If you operate a charitable organization, then you’ve probably wondered about whether or not you should become a nonprofit corporation.
For many charitable causes or nonprofit groups, becoming a corporation is a valuable opportunity, but for others, it causes problems.
Fortunately, we can help make your decision a little easier. We’ve compiled a guide to both the advantages and disadvantages of forming a nonprofit corporation. Armed with this knowledge, you’ll be able to choose whether this business type is right for your organization.
There are several noteworthy advantages to incorporating a nonprofit. There are seven key benefits, which we’ll discuss in detail here.
One of the primary reasons so many nonprofits choose to incorporate is for the personal asset protection offered by the corporate veil. Essentially, this means that if your nonprofit is sued or defaults on a debt, your personal assets cannot be taken as payment.
It’s tempting to think that a nonprofit does not need a corporate veil as much as an LLC or a for-profit corporation, but that’s far from true. Even nonprofits can get loans and thus run the risk of not making payments, and lawsuits due to common liability issues are always a risk no matter what type of organization you’re operating.
Incorporating does not eliminate those risks, but it does protect your personal belongings. The last thing you want is to lose your personal bank accounts, car, or house for an error committed by your nonprofit.
Let’s be clear: no nonprofit is automatically exempt from taxes. You must complete an application for exemption with the IRS in order to get an exemption from federal taxes. Then, you’d likely need to complete a similar application for exemption from state taxes. Only after those applications are accepted will your nonprofit be exempt from taxes.
Another thing to note: you can achieve tax exemption as either an incorporated and unincorporated entity, but it’s usually much easier as an incorporated organization. This is because a nonprofit corporation faces much higher regulation and oversight standards from the state. Your incorporation documents also include sections where you can use language necessary for tax exemption.
We highly encourage you to read more about the IRS’s exemption policies.
Being incorporated (plus getting 501(c)(3) tax exemption) greatly increases your opportunities to get grants. Incorporating adds prestige to your nonprofit, which improves your chances of earning the grants you apply for. In addition, some grants are available to nonprofit corporations only.
Grants can go a long way in furthering your nonprofit’s cause — unlike a loan, you won’t need to pay back the money. You’ll be expected to use it wisely, of course, but grants give you sums of cash to work with (and potentially large ones).
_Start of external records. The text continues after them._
Simulation summary

r2SCAN+rVV10 predicts that As₂Ba₅OSe in Cmc2₁, no. 36 has an O 2p electron count per atom (filled states) of 5.2, an oxygen 2p band centre (filled states only, valence band top at zero) of -2.96 eV, a Se 4p electron count per atom (filled states) of 5.3 and a selenium 4p band centre (filled states only, valence band top at zero) of -2.61 eV.
r2SCAN+rVV10 predicts that ordered KSn₀.₅Ge₀.₅Cl₃ in R3, no. 146 has a heat of formation of -1.6 eV/atom.
r2SCAN+U predicts that Li2CdMoF8 in C2/m has an average volume per atom of 12 A^3/atom.
r2SCAN+rVV10 predicts that Br₃FRb₄ in P2/c, no. 13 has a m* of holes at 9° from the c-axis of 2.3 m_e, a m_h* (9° from a*) of 11 m_e and an effective hole mass parallel to b of 20 m_e.
r2SCAN + spin-orbit coupling predicts that V12FeSi3 in Pmmm has a magnetocrystalline anisotropy K of 0.020 MJ/m³ and an E_MAE of 0.025 meV per magnetic atom.
r²SCAN predicts that InMg₃Ni₄ in P4/mmm, no. 123 has a nickel electric field gradient (V_zz) of 0.41 ×10²¹ V/m², a η of the EFG at Ni of 0.10, a magnitude of the Ni quadrupole coupling constant of 1.59 MHz, a highest pure quadrupole resonance frequency of nickel of 0.795 MHz, an indium electric field gradient (V_zz) of 0.58 ×10²¹ V/m² and a η of the EFG at In of 0.00.
r²SCAN predicts that Al₈Eu₃La in R3m, no. 160 has a Eu 4f electron count per atom (filled states) of 6.8, a mean energy of the filled europium 4f states measured from the Fermi level of -0.42 eV, an Al 3p electron count per atom (filled states) of 2.1 and a mean energy of the filled aluminum 3p states measured from the Fermi level of -2.81 eV.
r²SCAN predicts that AlGe₃La₂ in Imm2, no. 44 has a colour parameter L* of 73, a CIE a* of 4, a b* of 0.00 and a chroma C* of 4.
r2SCAN+rVV10 predicts that AlS₄ThTl in P2₁/m, no. 11 has a m_e* of 1.70 m_e.
r2SCAN+rVV10 predicts that Tl3Er2YSe6 in C2/m has a m_e* (DOS) of 2.5 m_e, an effective density of states at the conduction band edge at 300 K of 1e+20 per cm³, a splitting between the lowest and second-lowest conduction bands of 0.02 eV, a hole effective mass of 0.28 m_e, a density-of-states mass m_d* for holes of 0.31 m_e and a N_V (300 K) of 4.3e+18 per cm³.
r²SCAN predicts that Al₂₃Ce₄Ni₆ in C2/m, no. 12 has a Ce 5d contribution to N(E_F) in states per eV per Ce atom of 0.36, a Ce 4f contribution to N(E_F) in states per eV per Ce atom of 1.65, a Ni 3d contribution to N(E_F) in states per eV per Ni atom of 0.19 and an Al 3p contribution to N(E_F) in states per eV per Al atom of 0.16.
r²SCAN predicts that F₆PtZn in R3̄, no. 148 has a rigidity modulus of 27.0 GPa, an elastic modulus (E) of 66.7 GPa, a Poisson's ratio ν of 0.23, a crystal density of 6.32 g/cm³, a modulus of hydrostatic compression of 38.7 GPa and a universal anisotropy index A^U of 2.6. Experiment gives it a density of 6.31 g/cm³ (LiSbF6 type, powder).
HSE predicts that FeGd₂LiO₆ in R3̄, no. 148 has a calculated energy gap of 2.7 eV.
r2SCAN+rVV10 gives ordered Ba₁.₅Ca₀.₅Pt in C2/m, no. 12 a Ba 5d contribution to N(E_F) in states per eV per Ba atom of 0.45, a Ca 3d contribution to N(E_F) in states per eV per Ca atom of 0.18 and a Pt 5d contribution to N(E_F) in states per eV per Pt atom of 0.040.
r²SCAN predicts that F₆GaPdTl in P312, no. 149 has a Tl 6s electron count per atom (filled states) of 1.9, a thallium 6s band centre (filled states only, valence band top at zero) of -1.84 eV, a Tl 6p electron count per atom (filled states) of 0.3, a thallium 6p band centre (filled states only, valence band top at zero) of -3.64 eV, a Pd 4d electron count per atom (filled states) of 8.3 and a palladium 4d band centre (filled states only, valence band top at zero) of -1.47 eV.
r2SCAN+rVV10 gives AgCl₆PtRb in P312, no. 149 an average Bader volume per Rb atom of 28.6 Å^3, an average Bader volume per Ag atom of 20.1 Å^3, an average Bader volume per Pt atom of 14.2 Å^3 and an average Bader volume per Cl atom of 30.9 Å^3.
r2SCAN+rVV10 gives rhombohedral trimethylindium (C₃H₉In) an In 5s electron count per atom (filled states) of 0.9, an indium 5s band centre (filled states only, valence band top at zero) of -3.74 eV, an In 5p electron count per atom (filled states) of 1.2, a C 2p electron count per atom (filled states) of 3.7, a carbon 2p band centre (filled states only, valence band top at zero) of -3.23 eV and a H 1s electron count per atom (filled states) of 0.8.
r²SCAN gives Ge₂Ru₂Tm in I4/mmm, no. 139 a 11 component of the elastic stiffness tensor in Voigt notation of 239 GPa, a 12 component of the elastic stiffness tensor in Voigt notation of 121 GPa, a 13 component of the elastic stiffness tensor in Voigt notation of 107 GPa, a 33 component of the elastic stiffness tensor in Voigt notation of 234 GPa, a 44 component of the elastic stiffness tensor in Voigt notation of 52.5 GPa and a 66 component of the elastic stiffness tensor in Voigt notation of 92.8 GPa.
r²SCAN predicts that In₅RhTb in P4/mmm, no. 123 has a rhodium electric field gradient (V_zz) of -0.19 ×10²¹ V/m² and a η of the EFG at Rh of 0.00.
r2SCAN+rVV10 gives BaBiPd₂Sb in P2₁/m, no. 11 a ρλ product along the least favorable axis of 64.4 ×10⁻¹⁶ Ω m².
r2SCAN + spin-orbit coupling gives ordered K₀.₄Na₀.₆H in C2/m, no. 12 an energy separation of the spin-split valence bands of 0.00 meV, a spin-splitting coefficient α_VB of 0.00 eV Å, a conduction-band spin splitting of 0.00 meV and a SOC-induced spin-splitting parameter α (conduction band) of 0.00 eV Å.
r²SCAN gives Y2PtCu in Pmn21 a mean Bader charge on yttrium atoms of 1.63 e, a mean Bader charge on platinum atoms of -2.18 e and a mean Bader charge on copper atoms of -1.08 e.
r²SCAN gives Rh7Zn5B3 in Pmma a plasma frequency ω_p of 3.78 eV, a root-mean-square Fermi velocity of 4.80 ×10⁵ m/s, a product of electrical resistivity ρ and carrier mean free path λ of 17.4 ×10⁻¹⁶ Ω m², a plasma frequency along the direction where it is lowest of 2.09 eV, a maximum plasma frequency of 5.31 eV and a ρλ product along the best axis of 8.57 ×10⁻¹⁶ Ω m².
r2SCAN+U shifted to the HSE06 gap gives BaSrNbWO6 in F-43m a direct-transition absorption coefficient α(589 nm) of 44 per μm and a maximum theoretical PV efficiency for a 0.5-micrometer-thick absorber (direct absorption only) of 0.8 %.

It’s important to note that only 501(c)(3) organizations are eligible for grants, so forming a nonprofit corporation is just the first step toward receiving grants.
Incorporated nonprofits can offer benefits to their employees, a privilege which is not available to nonprofit associations. This includes health insurance, pensions, and other benefits. These incentives can serve as a helpful draw for new employees, too.
Many times, nonprofit employees are highly motivated individuals who are just as dedicated to your cause as you are. They understand that working for a nonprofit organization isn’t a money-making venture. That said, you can offer your own gesture of thanks by offering benefits to your employees.
Nonprofit corporations — due to their regulated status — are perceived as more trustworthy than their unincorporated equivalents. As a result, making fundraising easier, potential donors are more likely to give their funds to you if you’re incorporated.
In addition, if you also hold tax-exempt status, then donations to your nonprofit will not be taxed. This provides additional incentive to donate, because donors appreciate the opportunity to make a tax write-off, however large or small.
When you incorporate your nonprofit, ownership of the organization becomes a group venture. Even if the original owners die or leave the corporation, it will persist.
As a leader of a nonprofit, the last thing you want is for all the hard work you put into the cause to fizzle out when you retire or pass away. As a corporation, this won’t happen. Instead, you’ll pass your share of ownership on to a successor, and the cause continues.
Nonprofit associations do not have this guarantee, as it can be far more complicated to transfer ownership of the nonprofit without the formal structure of a corporation.
The act of incorporating brings a new structure into your nonprofit: directors on your board make key decisions, and officers manage the daily affairs. Unincorporated nonprofits do not have this clear-cut structure (although they should have some structure in place).
If this structure sounds like more of a hassle than a benefit, keep in mind the perpetual existence we just mentioned. This structure facilitates the transfer of ownership. When one director leaves, another takes his or her place — the nonprofit doesn’t collapse.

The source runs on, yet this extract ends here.